Overdue Browser Features: Highlighting and Single Page Archive

When studying or researching a topic, I love being able to highlight. Which makes serious web research tedious. The common work-around is to paste into Word, and highlight there.

I can't believe highlighting hasn't been built into modern browsers. Then the key feature to go with it is the single page archive. You know, like the MHT file IE has had for a decade or so?

The other day I got tired of pasting to Word, and looked for Firefox extensions. Good ones exist for each purpose, and together they give me most of what I want.

But seriously, this should be in the browser.

Saturday, October 10, 2015

Need Search Syntax Standards and Libraries

Just as Amazon represents the gold standard in eCommerce ease-of-use (no CVV codes, no Verified by Visa, no captchas), so Google for search ease-of-use.

What I have in mind are not the powerful algorithms that deliver up the results, but rather the more basic but crucial details of software craftspersonship, that help insulate us careless humans from our own limitations. Examples:
  • Ignoring hyphens and their ilk. I.e., Google treats any non-alpha character as a space or wildcard. This seems like a small thing, but there are a lot of hyphens and slashes out there, waiting to mess up search results. 
  • Spellchecking search Terms

  • Ignoring capitalization (this one is fairly widespread in your average search implementation).
  • Allowing the user to override the compensations, with the simple and generally well-known convention of enclosing search terms in quotes. An example of being smart, but not too smart.




eCommerce Ease-of-Use Notes: Amazon Sets the Standard

I buy a ton of stuff on the internet. I say that not so much to mean that I buy a ton of stuff, but that I buy a roughly typical amount of stuff, but a disproportionately large amount of it on the internet. So I see a lot of eCommerce sites.

What I find is that very few match the attention-to-detail and ease-of-use of Amazon. In some cases, no doubt that reflects Amazon's massive advantages of scale, They can afford a lot more user-experience and software development.

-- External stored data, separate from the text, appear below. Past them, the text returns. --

Calculated properties

Q: What does DFT (PBEsol) give for tetragonal AuAlTiSe4 in I-4 (same cell size and shape as AgAlTiSe4)?
A: The hole mass (harmonic mean over directions) is 1.038 m_e and the median energy of the optical transitions is 2.667 eV.

Task: estimate the r2SCAN meta-GGA result for triclinic Mg3Zn3S5Se in P1 (ε_[100] = -1.2%, uniaxial).
Answer: hole mass (harmonic mean over directions) 0.672 m_e, energy relative to the unstrained cell 0.703 meV/atom and uniaxial stress, positive in tension -0.834 GPa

Simulation summary

formula & system & functional & remark & result \\
\hline
SiMe2(NMe2)2 adsorbed on Si0.5Ge0.5(100), with OH on each dimer's Si and H on its Ge, on alternate sides of the row & intact molecule, surface coverage 0.82 nm^-2 & r2SCAN+rVV10 & one random arrangement of the alloy & minimum H-bond length, surface O-H···N (H···acceptor distance) 1.62 Å; largest Si-N bond length change, adsorbed minus free molecule 0.048 Å; largest C-N bond length change, adsorbed minus free molecule 0.019 Å \\
anatase TiO2(001) hydroxylated to 4.7 terminal OH per nm² & etch step *Ti + *OH + HF(g) + H2O(g) → *Ti-F + H2O(g) + H2O(g) (HF turning OH into H2O, with H2O as the proton's relay), surface unit cell of 1.28 nm² & r2SCAN+rVV10 & not checked against measurements; other bonds change too & energy of reaction between the separated reactants and the separated products -0.42 eV; final-state energy before desorption, relative to the separated reactants -1.53 eV; E_des of both gaseous products 1.11 eV \\
elementary step H2O* → OH* + H* on O-covered Mo(110) with 10.7 preadsorbed O atoms per nm² & 1.12 nm² surface supercell & harmonic transition-state theory on RPBE//rev-vdW-DF2 & the layer has a lower arrangement that the search missed; counts from the reactant's rearranged layer; any barrier to entering the layer is left out & decadic logarithm of the reactive sticking coefficient at 300 °C in the absence of blocking by the layer -8.5 \\
2×1-reconstructed (100) face of silicon with one hydrogen atom chemisorbed on every dimer atom & gain peak (mostly the Si-H stretch of SiH bonded to three Si) in the infrared difference spectrum (after less before, reacting groups only, field normal to the surface, 20 cm-1 line width) of the step Si-H* + Si(nPr)Cl3 → Si-Si(nPr)Cl2* + HCl, 1.2 nm² supercell & r2SCAN+rVV10 & the product may have lower forms & ω_harm 2180 1/cm \\
gaseous CH2C(O)OH & - & ωB97M-V//ωB97X-D3(BJ) & not checked against measurements & adiabatic electron affinity 1.75 eV \\
the reaction SiH3SiH2* → SiH3* + SiH2* on Ru(0001) & - & harmonic transition-state theory on r2SCAN+rVV10//rev-vdW-DF2 & the same calculation in rev-vdW-DF2 missed its lab check on barriers & common logarithm of the rate constant of the back reaction in s⁻¹ per site, at 300 °C and unit coverages 7.9 \\
HNEtMe adsorbed on bare Rh(111) & intact molecule, surface coverage 1.01 nm^-2 & r2SCAN+rVV10 & - & Q_Bader(adsorbate), net 0.16 e; change in surface work function due to the adsorbate -1.25 eV \\
gas-phase dissociative ionization e⁻ + Me2SO → CH3SO⁺ + CH3 + 2 e⁻ & parent molecule: dimethyl sulfoxide & r2SCAN-D4//ωB97X-D3(BJ) & not checked against measurements & 0 K thermochemical limit for the reaction 11.11 eV \\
Computed values

| formula | space group | case | functional | remark | substitution energy [eV] |
|---|---|---|---|---|---|
| Ga2AlNAs2 | Imm2 | Sn substituting for Ga (next to 4 As), 1 in 10 | PBE+D3 | doubtful: it includes the strain energy of another functional's geometry | 1.04 |
| SnGe2O6 | C2 | Ta substituting for Sn, 1 in 4 | RPBE | doubtful: it includes the strain energy of another functional's geometry | -3.87 |
| SnMoSe4 | P-6m2 | I substituting for Se (next to 3 Mo), 1 in 16 | DFT-LDA | - | 0.50 |
| Al4SSe3 | P3m1 | tin dopant on an aluminum site (site 2 of 4), sublattice concentration 1/16 | r2SCAN+D3(BJ) | - | 1.89 |
| S2W | P6_3/mmc | tellurium dopant on a sulfur site, sublattice concentration 1/16 | PET-OMAD-S+D3(BJ) (machine-learned potential) | - | 1.65 |
| GeIrPd | P4/nmm | cobalt dopant on a palladium site, sublattice concentration 1/8 | MACE-MPA-0 (machine-learned potential) | - | 1.07 |
| tetragonal LaOCl | P4/nmm | N substituting for O, 1 in 8 | SevenNet-l3i5+D3(BJ) (machine-learned potential) | - | 5.20 |
| AlBP2 | P3m1 | scandium dopant on an aluminum site, sublattice concentration 1/9 | GGA-PBE | - | 0.20 |
| SiS2 | P21/c | B substituting for Si, 1 in 12 | vdW-DF-cx | doubtful: it includes the strain energy of another functional's geometry | 1.79 |
| Co4NbTa | F-43m | hafnium dopant on a tantalum site, sublattice concentration 1/4 | GGA-PBEsol | - | -0.40 |
| rutile O2Sn | - | nitrogen dopant on an oxygen site, sublattice concentration 1/16 | GGA-PBEsol | - | 4.55 |
| Al2Ga3InN6 | P-4m2 | zinc dopant on an indium site, sublattice concentration 1/4 | GGA-PBEsol | - | 0.73 |
| BrCN3Y2 | Cmmm | oxygen dopant on a nitrogen site (next to 4 Y), sublattice concentration 1/12 | GGA-PBE | - | -2.60 |
| Ge3N8Si3 | Cc | vanadium dopant on a germanium site (site 2 of 3), sublattice concentration 1/6 | PET-OMat-S (machine-learned potential) | - | -0.80 |
| CIn2O | P3m1 | chlorine dopant on an oxygen site, sublattice concentration 1/9 | r²SCAN | - | 2.19 |
| Mo2S3Se5W2 | P3m1 | bismuth dopant on a tungsten site (next to 6 Se), sublattice concentration 1/6 | DFT-LDA | doubtful: it includes the strain energy of another functional's geometry | 5.37 |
DFT results

N vacancy with added Cl near the interface of SiO2 on Si3N4, a-SiO2 side of interface 1, d = 1.1 Å; TASK (remark: one site in one model; shallow levels aren't counted); stable charge state at the VBM of amorphous Si3N4: 2 e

Computed values

r2SCAN gives monoclinic Pt4TaSc (No. 12) a states at the Fermi level per eV per atom of its element (Sc 3d) of 0.49, a states at the Fermi level per eV per atom of its element (Ta 5d) of 1.02 and a states at the Fermi level per eV per atom of its element (Pt 5d) of 0.25. r2SCAN predicts that hexagonal BiGa5Sr5 (No. 187) has a wavelength (dip in reflectance) of 520 nm and a reflectance (dip in reflectance) of 49 %. r2SCAN gives MgV3Ru4 (P4/mmm) a formation energy of -0.35 eV per atom. r2SCAN predicts that orthorhombic ordered Zr1.5Ti0.5In (No. 65) has a shear modulus of 42.3 GPa, a Young's modulus of 111 GPa, a Poisson ratio of 0.31, a density of 7.09 g/cm³, a hydrostatic bulk modulus of 99.0 GPa and a universal anisotropy index of 2.3. r2SCAN gives tetragonal Pd2NbTi3 (No. 123) a colour CIELAB (L*) of 78, a colour CIELAB (a*) of 5, a colour CIELAB (b*) of 6 and a colour CIELAB (C*) of 7. r2SCAN gives monoclinic Be2K2Rb4O5 (No. 12) an electron mass (at 5° from [10−1]) of 0.41 m_e, an electron mass (at 5° from [101]) of 0.43 m_e and an electron mass (along b) of 0.44 m_e. r2SCAN predicts that hexagonal Pb3La5As (No. 193) has a nearest neighbours (La–As) of 2.98 Å and a nearest neighbours (La–Pb) of 3.39 Å. r2SCAN shifted to the HSE06 gap predicts that hexagonal TlLiSeO4 (No. 173) has a refractive index at 589 nm (across c) of 1.81 and a refractive index at 589 nm (along c) of 1.82. r2SCAN+U+rVV10 predicts that tetragonal VTlBr2F (No. 123) has an electron density of states mass of 0.26 m_e, an effective density of conduction states at 300 K of 3.3e+18 per cm³, a distance to the next conduction band of its spin of 1.04 eV, a hole mass of 7.2 m_e, a hole density of states mass of 15 m_e and an effective density of valence states at 300 K of 1.5e+21 per cm³. r2SCAN gives monoclinic TcK2Br2F4 (No. 12) a mean Bader charge (K) of 0.89 e, a mean Bader charge (Tc) of 2.12 e, a mean Bader charge (Br) of -0.55 e and a mean Bader charge (F) of -0.70 e. r2SCAN gives tetragonal PtNi2Sb (No. 123) a calculated band gap with spin-orbit coupling of 0.00 eV. r2SCAN predicts that hexagonal Ga3IrRh2Zr3 (No. 189) has a mean interband ε2 from 800 to 2500 nm of 27. r2SCAN predicts that monoclinic Mg4GeS6 (No. 9) has an elastic constant (C11) of 69.1 GPa, an elastic constant (C12) of 32.7 GPa, an elastic constant (C13) of 23.0 GPa, an elastic constant (C22) of 52.3 GPa, an elastic constant (C23) of 23.8 GPa and an elastic constant (C33) of 72.2 GPa. r2SCAN predicts that Sc7Ir2Te2 (Imm2) has a volume of 22.1 Å³ per atom. r2SCAN+rVV10 predicts that rhombohedral Sn2InTlBr6 (No. 146) has a mean Bader basin volume (Tl) of 33.4 Å³, a mean Bader basin volume (In) of 33.1 Å³, a mean Bader basin volume (Sn) of 26.1 Å³ and a mean Bader basin volume (Br) of 37.0 Å³. r2SCAN predicts that triclinic IrPdNa2F8 (No. 2) has a magnetisation of 0.070 T.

But then again, some things are pretty basic, and easily copied.

Three things that I hate come to mind:

1. Verified by Visa. As far as I am concerned, it is awful. I have read defenses of it, so maybe there is another side to the story. But if there is--Visa and their partners have done a terrible job of telling that story. If Amazon can get along fine without it, why would a consumer expect or put up with it elsewhere? (And as noted in my post, an unforgivably poor job of implementing the VbV process during checkout. Given the subject of this post, an ironic counter-example of lack of attention to usability).

2. CVV codes. I HATE having to remember this when I check out from a website. Adding to the irritation--if you left out some other required piece of data, it rests the CVV code. Creating both irritating and often confusing behavior. E.g., I enter everything but my phone number, for example. The SUBMIT fails, prompting for my phone number. Fine. I re-submit, but it fails again, now because of missing CVV code. Irritating if I realize, confusing if I think there is some other field still missing.

3. Captchas. Oh how I loathe them. I must be especially captcha-challenged, but I often find it takes 2-3 tries to get it right.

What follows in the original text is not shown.